== Text for analysis ==
Azure VM - KNIME Server

#1

We have created an Azure VM with Windows Server 2016 and installed KNIME server on it. We have noticed that when using parallel processing it creates far fewer chunks than for instance when I run the workflow on my laptop. What could the reasons be for this?

0 Likes

#2

Hi,

do you use automatic chunk count?
This one creates the chunk count depending on the system and especially its CPU.
The formula for automatic chunk count is

1.5 * #available Processors (rounded up)

So now the problem is, what is an available processor? It depends…
For example using an Intel i5-CPU the number of available processors is equal to the number of cores.
Considering an Intel i7-CPU the number of available processors is equal to the number of cores * 2, due to their Hyperthreading capability.

However, concerning Azure I’m not sure if Java obtains the correct number as their documentation states:

Returns the number of processors available to the Java virtual machine.
This value may change during a particular invocation of the virtual machine. Applications that are sensitive to the number of available processors should therefore occasionally poll this property and adjust their resource usage appropriately.

see here: https://docs.oracle.com/javase/7/docs/api/java/lang/Runtime.html#availableProcessors() .
So it could be that Azure scales in such a way that the number of available processors changes during execution, or that in general the number of available processors is unkown to the JVM, in which case it would 1 and thus we would obtain 2 chunks.

Could you provide some information: number of cores, what kind of cpu, number of rows of the input table, and how many parallel chunks you get?

Cheers,
Moritz

1 Like

#3

Hi Moritz

I am working with Willem on this Knime project and will try and answer your questions

#Available Processors
((get-counter “\Processor(*)% idle time”).countersamples | select instancename).length -1 = 4

CPU
4 x Intel E5-2673 v4 @ 2.3Ghz
Standard D4s v3 (4 vcpus, 16 GiB memory)

#ROWS
we have split the processing for #rows using || chunks for 3 x 15,000 and 1 x 235,000

|| Chunks

5 is created

to process 533K rows in total it is taking nearly 3 hours… on Willems i7 PC @ 1.8Ghz he gets 11-12 chunks and it takes 45mins!

Cheers
Graham

0 Likes

== Exercise prompt ==
List the four pieces of information that Moritz asks for in post #2 of the forum thread on KNIME Server and an Azure VM.

== Supplied information ==
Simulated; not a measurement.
{"formula": "Ca3NiSi3", "space_group": "C2/m", "property": "plasma frequency and Fermi velocity", "method": {"name": "r²SCAN", "program": "The DFT code and BoltzTraP2 26.3.1", "known_error": "In our tests on 28 metals, its plasma frequencies missed the measured ones by 13% in the median and were mostly too high, most of all in the magnets Fe and FeSn, at 1.7 and 2.6 times the measured."}, "notes": ["BoltzTraP2 interpolated the bands from 614 irreducible k-points. The sums over the Fermi surface are at 300 K, without spin–orbit coupling. The plasma frequency is Drude's, unscreened. All electrons are taken to have one mean free path λ, which isn't calculated. Correlations that make electrons heavier are left out."], "values": {"plasma_frequency_eV": 3.07, "rms_fermi_velocity_1e5_m_per_s": 4.27, "resistivity_times_mean_free_path_1e-16_ohm_m2": 23.8, "lowest_plasma_frequency_eV": 1.99, "highest_plasma_frequency_eV": 4.04, "resistivity_times_mean_free_path_along_best_axis_1e-16_ohm_m2": 14.3, "resistivity_times_mean_free_path_along_worst_axis_1e-16_ohm_m2": 52.2}, "structure": {"cell": {"a": 10.676, "b": 4.275, "c": 13.763, "beta": 110.9}, "sites": [["Ca", "4i", 0.0251, 0, 0.384], ["Ca", "4i", 0.1031, 0, 0.9204], ["Ca", "4i", 0.2466, 0, 0.2314], ["Ni", "4i", 0.258, 0, 0.5992], ["Si", "4i", 0.3389, 0, 0.4588], ["Si", "4i", 0.3991, 0, 0.9223], ["Si", "4i", 0.449, 0, 0.7618]], "relaxed_in": "r²SCAN", "starting_structure": "a calculated one from the Alexandria database"}, "ground_state": {"method": "r²SCAN", "program": "dft", "energy_above_hull_meV_per_atom": 47, "magnetic_order": "none"}, "notes_on_the_results": {"notes": ["The plasma frequency is 4.04 eV along b, 2.84 at 6° from the normal to the ab plane and 1.99 at 6° from a, with a root mean square of 3.07. On their own k-mesh, these sums have 0.42 states per eV and atom at the Fermi level.", "The resistivity times λ is 14.3 × 10⁻¹⁶ Ω m² along b, 27.1 at 8° from the normal to the ab plane and 52.2 at 8° from a, with a harmonic mean of 23.8."]}, "run_times": {"this_property": ["r²SCAN single point with band energies, 5 runs (14 atoms, 144 k-points): from 14 s (bands at 82 k-points) to 29 s (bands at 320 k-points) on 16 vCPUs (AMD EPYC), summing to 2.0 min.", "BoltzTraP2, band interpolation and Boltzmann transport, 3 runs (14 atoms, 6 bands): from 3 s (82 irreducible k-points) to 4 s (614 irreducible k-points) on 4 vCPUs (AMD EPYC), summing to 11 s.", "Together these used 32 vCPU-minutes."]}}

== Solved problem ==
- number of cores
- what kind of CPU
- number of rows of the input table
- how many parallel chunks are obtained